These are often considered and usually shown in drawings to be a single fairly complex circuit, but they are in fact a number of individual 'filters' combined together. A speakers designed to be bi or tri wired, these filters are electrically and sometimes physically separated and connected between the appropriate input terminal and drive unit, thus the 'bass' terminals connect to the bass driver via the filter that rolls off the bass unit at higher frequencies, the 'tweeter' terminals are filtered to remove low frequencies etc, etc.

These filters, ie the crossover, is in circuit at all times whether you single, bi or tri wire, which is why it makes so little difference, you can use 3 amplifiers for bass, mid and treble if you wish, this is called passive tri-amping but since the crossover is still in place the improvements are unlikely to be worthwhile given the cost.

To truly activate your speakers, all the crossover circuits need to be removed and the drive units wired directly to the appropriate terminals, you then need to copy the exact functions of the passive crossover in an outboard electronic crossover, something best left to the experts. For example, Linn and Naim electronic crossovers are specific (sometimes by the use of dedicated boards or modules) to each speaker, a complex arrangement that explains why this kind of passive/active functionality is extremely rare.
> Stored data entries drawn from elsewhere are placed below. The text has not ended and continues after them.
B 5.302 3.056 15.884
B 10.608 6.121 15.879

One Mg vacancy (B18Mg53N54, charge -2), relaxed in r2SCAN:
125
Lattice="10.6047 0 0 5.3024 9.184 0 0 0 16.0051" pbc="T T T"
B 1.815 3.09 0.067
B 8.787 3.092 0.067
B 5.302 9.127 0.065
N 5.302 3.063 1.292
N 3.536 6.121 1.294
N 7.067 6.12 1.293
N 10.604 6.149 1.294
N 8.861 9.169 1.296
N 12.348 9.17 1.296
N 1.953 3.168 1.377
N 8.646 3.173 1.376
N 5.303 8.962 1.375
Mg 3.573 2.036 1.934
Mg 7.031 2.036 1.934
Mg 8.823 5.14 1.934
Mg 12.387 5.139 1.934
Mg 7.095 8.132 1.934
Mg 14.116 8.133 1.934
Mg 5.303 5.102 1.952
Mg 10.605 8.163 1.96
Mg 10.605 0.146 3.655
Mg 8.963 2.988 3.655
Mg 12.246 2.988 3.656
Mg 3.523 0.007 4.012
Mg 7.081 0.006 4.011
N 3.523 2.046 3.964
N 7.084 2.044 3.963
Mg 5.303 3.05 4.015
N 5.303 5.103 3.985
N 8.842 5.09 3.964
N 12.369 5.089 3.964
Mg 7.079 6.127 4.017
Mg 10.605 6.109 4.013
Mg 14.129 6.129 4.013
N 7.062 8.173 3.964
N 10.605 8.165 3.989
N 14.151 8.175 3.963
N 10.605 2.042 4.21
Mg 3.447 2.085 5.986
Mg 7.156 2.085 5.986
Mg 8.843 5.003 5.986
Mg 12.368 5.004 5.986
Mg 5.302 5.103 6.013
Mg 6.989 8.218 5.986
Mg 10.604 8.164 6.018
Mg 14.22 8.216 5.987
Mg 10.604 2.041 6.14
N 3.514 0.011 6.625
N 7.088 0.01 6.625
N 5.3 3.057 6.616
N 7.071 6.123 6.617
N 10.604 6.098 6.623
N 14.136 6.122 6.617
N 1.792 3.074 6.84
N 8.81 3.075 6.841
N 5.301 9.153 6.84
B 3.522 0.009 7.963
B 7.081 0.008 7.963
B 5.301 3.06 7.954
B 7.072 6.125 7.955
B 10.605 6.109 7.961
B 14.137 6.124 7.956
B 1.79 3.075 8.168
B 8.813 3.076 8.169
B 5.302 9.158 8.168
N 3.537 0.002 9.308
N 7.068 0.001 9.307
N 5.302 3.065 9.299
N 3.535 6.125 9.301
N 7.07 6.125 9.3
N 10.605 6.127 9.306
N 1.775 3.067 9.51
N 8.831 3.068 9.511
N 5.303 9.179 9.51
Mg 1.803 1.001 10.008
Mg 5.302 1.024 9.968
Mg 8.8 1.001 10.008
Mg 3.574 4.106 9.991
Mg 7.028 4.107 9.99
Mg 10.604 4.126 10.008
Mg 5.302 7.099 9.99
Mg 8.836 7.144 9.968
Mg 12.372 7.143 9.968
Mg 0 0.001 11.944
Mg 1.768 3.064 11.944
Mg 8.836 3.063 11.944
N 1.772 1.019 12.033
N 5.3 1.023 12.012
N 8.831 1.017 12.033
N 3.541 4.086 12.024
N 7.062 4.088 12.023
N 10.603 4.089 12.033
N 5.301 7.136 12.023
N 8.836 7.143 12.012
N 12.372 7.145 12.012
Mg 3.531 0.003 12.085
Mg 7.072 0.004 12.084
Mg 5.303 3.068 12.092
Mg 3.538 6.122 12.089
Mg 7.066 6.124 12.092
Mg 10.605 6.121 12.086
Mg 5.302 1.025 14.053
Mg 1.715 1.052 14.074
Mg 8.888 1.053 14.074
Mg 10.604 4.022 14.074
Mg 3.487 4.057 14.064
Mg 7.117 4.057 14.064
Mg 8.833 7.143 14.054
Mg 12.374 7.143 14.053
Mg 5.302 7.199 14.064
N 3.535 0.003 14.624
N 7.07 0.003 14.624
N 5.303 3.064 14.621
N 7.07 6.125 14.622
N 10.605 6.125 14.622
N 14.139 6.126 14.623
N 10.604 0.016 14.713
N 8.849 3.057 14.714
N 12.36 3.057 14.714
B 5.302 3.065 15.965
B 3.537 6.123 15.967
B 7.067 6.122 15.966
B 10.604 6.134 15.965
B 8.847 9.179 15.967
B 12.362 9.179 15.966

One B vacancy (B17Mg54N54, charge -3), loosely relaxed in r2SCAN:
125
Lattice="10.6047 0 0 5.3024 9.184 0 0 0 16.0051" pbc="T T T"
B 3.56 0.001 0
B 1.781 3.082 -0.001
B 5.302 3.062 0.023
B 8.825 3.083 0
B 7.083 6.101 0
B 14.126 6.102 0
B 12.348 9.183 0
N 8.821 3.091 1.339
N 12.386 3.092 1.338
N 7.089 6.094 1.339
N 10.603 6.121 1.316
N 14.117 6.092 1.339
N 8.871 9.18 1.339
N 12.335 9.179 1.339
N 5.301 3.061 1.361
N 15.903 9.182 1.681
Mg 10.606 1.928 1.882
Mg 3.507 2.025 1.938
Mg 7.097 2.024 1.937
Mg 5.302 5.136 1.937
Mg 8.844 5.105 1.946
Mg 12.363 5.106 1.947
Mg 6.972 8.221 1.883
Mg 10.604 8.154 1.947
Mg 14.234 8.218 1.883
Mg 5.301 9.182 3.769
Mg 5.304 3.062 3.914
Mg 8.856 3.059 3.934
Mg 12.353 3.057 3.937
Mg 7.076 6.14 3.935
Mg 14.132 6.14 3.936
Mg 8.826 9.17 3.938
Mg 12.381 9.169 3.938
N 3.538 2.044 3.976
N 7.072 2.042 3.974
N 10.605 2.087 4.007
N 5.303 5.103 3.975
N 8.84 5.105 3.981
N 12.372 5.103 3.983
Mg 10.605 6.121 4.01
N 7.112 8.141 4.007
N 14.099 8.142 4.008
N 10.604 8.162 3.983
Mg 3.534 2.04 6.007
Mg 7.071 2.04 6.006
Mg 10.604 2.016 5.999
Mg 5.303 5.105 6.006
Mg 8.82 5.092 6.011
Mg 12.386 5.093 6.013
Mg 7.049 8.175 5.999
Mg 10.604 8.181 6.012
Mg 14.159 8.175 5.999
N 10.602 6.121 6.65
N 3.538 0.01 6.663
N 7.063 0.01 6.664
N 1.778 3.058 6.662
N 5.301 3.061 6.673
N 8.824 3.058 6.663
N 3.541 6.111 6.664
N 7.061 6.112 6.664
N 15.905 9.182 6.67
B 0 0 8.003
B 3.542 0 8.002
B 7.063 -0.001 8.003
B 1.771 3.067 8.001
B 5.303 3.062 8.014
B 8.834 3.066 8.002
B 3.531 6.117 8.002
B 7.073 6.118 8.002
B 10.604 6.122 7.991
N 0.002 0.002 9.337
N 8.846 3.072 9.34
N 12.366 3.073 9.339
N 7.083 6.125 9.341
N 10.605 6.123 9.332
N 14.128 6.126 9.341
N 8.844 9.173 9.34
N 12.369 9.173 9.342
N 5.304 3.063 9.355
Mg 1.749 1.01 10.005
Mg 5.303 1.003 9.992
Mg 8.858 1.009 10.006
Mg 3.52 4.091 9.993
Mg 7.086 4.091 9.994
Mg 10.605 4.079 9.999
Mg 8.836 7.144 9.998
Mg 12.373 7.143 9.998
Mg 5.303 7.167 10.006
N 1.808 1.043 11.997
N 5.301 1.021 12.022
N 8.796 1.041 11.997
Mg 5.304 3.062 11.994
N 3.536 4.08 12.023
N 7.068 4.081 12.024
N 10.602 4.08 12.03
N 5.3 7.096 11.997
N 8.837 7.141 12.03
N 12.37 7.142 12.03
Mg 3.524 0.014 12.067
Mg 7.081 0.015 12.066
Mg 1.775 3.045 12.068
Mg 8.83 3.043 12.071
Mg 3.553 6.125 12.067
Mg 7.051 6.126 12.071
Mg 10.605 6.122 12.091
Mg 0.002 0.002 12.238
Mg 1.674 0.966 14.121
Mg 5.304 1.03 14.057
Mg 8.932 0.964 14.122
Mg 10.605 4.049 14.068
Mg 3.544 4.079 14.058
Mg 7.062 4.078 14.059
Mg 8.809 7.16 14.067
Mg 12.398 7.158 14.067
Mg 5.302 7.254 14.122
N 0.002 0.002 14.318
N 10.604 6.123 14.644
N 3.573 0.004 14.666
N 7.036 0.003 14.667
N 1.79 3.092 14.665
N 5.303 3.062 14.689
N 8.818 3.09 14.666
N 3.52 6.093 14.666
N 7.086 6.093 14.666
B 10.604 6.122 15.982

One interstitial Mg atom (B18Mg55N54, charge +2), relaxed in r2SCAN:
127
Lattice="10.6047 0 0 5.3024 9.184 0 0 0 16.0051" pbc="T T T"
B 0.053 0.031 0.038
B 3.478 0.033 0.039
B 1.767 2.995 0.039
B 7.069 0.007 0.065
B 3.541 6.119 0.065
B 10.598 6.119 0.066
N 5.367 3.098 1.254
N 8.769 3.099 1.255
N 7.068 6.044 1.256
N 7.067 0.014 1.413
N 0.096 0.055 1.392
N 3.431 0.059 1.393
N 1.765 2.941 1.393
N 3.546 6.113 1.413
N 10.59 6.114 1.414
Mg 3.717 2.147 1.891
Mg 10.42 2.145 1.891
Mg 7.068 7.952 1.892
Mg 7.069 2.092 1.964
Mg 5.346 5.075 1.963
Mg 8.792 5.076 1.963
Mg 12.372 5.06 1.969
Mg 10.568 8.184 1.97
Mg 14.174 8.184 1.968
Mg 1.77 1.022 3.067
Mg 7.069 0.006 3.891
Mg 3.539 6.118 3.889
Mg 10.597 6.121 3.888
N 3.426 1.975 3.959
N 7.067 2.041 4.008
N 10.716 1.977 3.959
N 5.302 5.103 4.008
N 8.838 5.101 4.007
N 12.37 5.176 4.022
N 10.667 8.127 4.023
N 14.077 8.126 4.022
N 7.067 8.292 3.96
Mg 5.298 3.061 4.146
Mg 8.836 3.059 4.145
Mg 7.07 6.122 4.146
Mg 12.371 3.246 4.243
Mg 8.995 9.088 4.242
Mg 15.747 9.092 4.24
Mg 3.512 2.028 6.061
Mg 7.069 1.976 6.053
Mg 10.623 2.028 6.06
Mg 5.245 5.133 6.053
Mg 8.891 5.134 6.053
Mg 12.371 5.227 6.078
Mg 10.712 8.1 6.078
Mg 14.031 8.101 6.077
Mg 7.069 8.186 6.062
N 5.277 3.046 6.553
N 8.857 3.047 6.552
N 12.369 3.095 6.569
N 7.066 6.147 6.552
N 8.866 9.165 6.569
N 15.875 9.165 6.57
N 10.608 6.124 6.748
N 14.133 6.125 6.747
N 12.37 9.177 6.748
B 5.288 3.053 7.903
B 8.849 3.054 7.902
B 12.371 3.086 7.922
B 7.068 6.137 7.903
B 8.858 9.172 7.922
B 15.886 9.171 7.922
B 7.07 0.001 8.09
B 3.535 6.123 8.089
B 10.603 6.122 8.09
N 5.302 3.062 9.237
N 8.839 3.062 9.237
N 7.07 6.124 9.237
N 0.001 0.001 9.256
N 3.536 0.002 9.256
N 1.768 3.062 9.256
N 7.071 0.007 9.424
N 3.541 6.121 9.423
N 10.601 6.121 9.424
Mg 1.767 1.021 9.932
Mg 7.069 4.082 9.943
Mg 5.282 1.05 9.958
Mg 8.858 1.051 9.958
Mg 3.55 4.049 9.958
Mg 10.589 4.049 9.958
Mg 5.338 7.146 9.958
Mg 8.801 7.146 9.958
Mg 12.372 7.144 9.995
Mg 7.069 0.002 11.923
Mg 3.537 6.121 11.922
Mg 10.605 6.123 11.922
Mg 0.003 0.002 11.999
Mg 3.534 -0.001 11.998
N 1.768 1.021 11.982
N 5.292 1.019 11.995
N 8.845 1.017 11.995
Mg 12.37 3.061 11.998
N 3.528 4.073 11.995
N 7.07 4.082 11.975
N 10.607 4.075 11.995
N 8.833 7.149 11.995
N 12.373 7.143 12.022
N 5.303 7.152 11.995
Mg 5.3 3.061 12.073
Mg 8.84 3.058 12.073
Mg 7.068 6.127 12.073
Mg 1.767 1.02 14.031
Mg 5.318 0.985 14.033
Mg 8.822 0.987 14.033
Mg 3.512 4.113 14.033
Mg 7.069 4.082 14
Mg 10.626 4.112 14.034
Mg 5.265 7.147 14.033
Mg 8.874 7.147 14.034
Mg 12.372 7.143 14.048
N 5.305 3.063 14.584
N 8.836 3.064 14.586
N 7.07 6.121 14.586
N 0.003 0.002 14.709
N 3.533 0.003 14.711
N 7.071 -0.001 14.733
N 1.768 3.059 14.711
N 10.607 6.124 14.734
N 14.139 6.125 14.733
B 5.339 3.082 15.916
B 8.799 3.084 15.918
B 7.069 6.078 15.918

One interstitial B atom (B19Mg54N54, charge +3), relaxed in r2SCAN:
127
Lattice="10.6047 0 0 5.3024 9.184 0 0 0 16.0051" pbc="T T T"
B 10.606 6.124 0.015
B 14.137 6.124 0.018
B 12.373 9.182 0.016
B 5.269 3.043 0.123
B 8.866 3.043 0.127
B 7.07 6.155 0.131
N 12.369 3.07 1.291
N 8.843 9.177 1.298
N 15.9 9.18 1.294
N 10.608 6.124 1.364
N 14.134 6.125 1.367
N 12.373 9.178 1.365
N 5.246 3.029 1.482
N 8.886 3.029 1.486
N 7.069 6.177 1.49
Mg 3.444 1.99 1.883
Mg 7.065 2.005 1.929
Mg 10.691 1.992 1.888
Mg 5.268 5.116 1.93
Mg 8.871 5.118 1.929
Mg 12.371 5.101 1.917
Mg 10.606 8.163 1.916
Mg 14.143 8.166 1.917
Mg 7.069 8.261 1.889
Mg 5.372 3.099 3.937
Mg 8.755 3.107 3.937
Mg 7.067 6.019 3.933
Mg 10.613 6.126 3.917
Mg 14.132 6.129 3.909
Mg 12.371 9.174 3.914
B 1.771 1.025 3.977
N 3.092 1.787 3.995
N 11.053 1.784 3.996
N 7.067 2.02 3.984
N 5.28 5.107 3.985
N 8.857 5.112 3.984
N 12.373 5.197 3.995
N 10.684 8.115 3.994
N 14.062 8.12 3.994
N 7.071 8.684 3.996
Mg 12.371 3.302 4.19
Mg 9.043 9.066 4.181
Mg 15.705 9.067 4.189
Mg 7.066 1.999 6.034
Mg 5.264 5.121 6.035
Mg 8.873 5.121 6.035
Mg 3.504 2.022 6.112
Mg 10.633 2.025 6.109
Mg 12.372 5.23 6.076
Mg 10.712 8.103 6.074
Mg 14.034 8.101 6.074
Mg 7.071 8.193 6.106
N 5.262 3.039 6.55
N 8.869 3.038 6.547
N 12.37 3.112 6.541
N 7.068 6.159 6.547
N 8.878 9.157 6.544
N 15.865 9.158 6.539
N 7.07 0.002 6.696
N 3.537 6.121 6.699
N 10.6 6.121 6.696
B 8.854 3.049 7.905
B 5.281 3.05 7.907
B 12.371 3.103 7.898
B 7.069 6.142 7.904
B 8.871 9.163 7.901
B 15.873 9.164 7.896
B 7.07 0.006 8.042
B 3.54 6.121 8.045
B 10.598 6.121 8.043
N 3.537 0 9.23
N 10.603 0 9.225
N 5.301 3.063 9.242
N 8.837 3.062 9.24
N 12.372 3.066 9.226
N 7.069 6.123 9.239
N 7.071 0.004 9.375
N 3.539 6.123 9.377
N 10.601 6.122 9.375
Mg 1.765 1.021 9.944
Mg 7.068 4.081 9.927
Mg 5.281 1.024 9.953
Mg 8.858 1.023 9.953
Mg 3.524 4.062 9.954
Mg 10.613 4.062 9.953
Mg 12.371 7.143 9.979
Mg 5.316 7.162 9.953
Mg 8.823 7.16 9.952
Mg 7.069 0.005 11.959
N 1.766 1.021 11.979
N 5.296 1.031 11.994
N 8.84 1.031 11.994
Mg 5.307 3.063 11.976
Mg 8.833 3.063 11.975
N 3.543 4.072 11.995
N 7.069 4.082 12.005
N 10.593 4.073 11.994
Mg 3.537 6.121 11.954
Mg 7.069 6.119 11.974
Mg 10.603 6.121 11.961
N 5.312 7.139 11.995
N 8.824 7.138 11.993
N 12.372 7.144 12
Mg 0 -0.001 12.064
Mg 12.371 3.065 12.063
Mg 8.837 9.182 12.061
Mg 1.768 1.019 14.019
Mg 5.325 1.036 14.037
Mg 8.811 1.038 14.038
Mg 3.56 4.096 14.038
Mg 10.575 4.095 14.038
Mg 5.305 7.113 14.039
Mg 8.832 7.114 14.038
Mg 12.372 7.143 14.023
Mg 7.069 4.082 14.081
N 10.6 -0.001 14.617
N 12.371 3.067 14.615
N 8.841 9.182 14.621
N 7.07 0.002 14.688
N 3.536 6.123 14.691
N 10.602 6.123 14.687
N 5.305 3.064 14.794
N 8.835 3.063 14.799
N 7.07 6.121 14.802
B 12.37 3.075 15.948
B 15.896 9.179 15.95
B 8.848 9.176 15.954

Active speakers in the pro world are usually 'integrated' designs with the electronic crossover designed for that particular speaker only, it may equalise the drive units in a similar manner to passive crossovers but with all the advantages of line level operation, multiple amps and direct conection. There are a few pro monitors, usually in the higher price range where the drive units used are of such quality that they are essentially flat through their operating range, in these cases regular electronic crossovers can be used to the choice of the studio/owner.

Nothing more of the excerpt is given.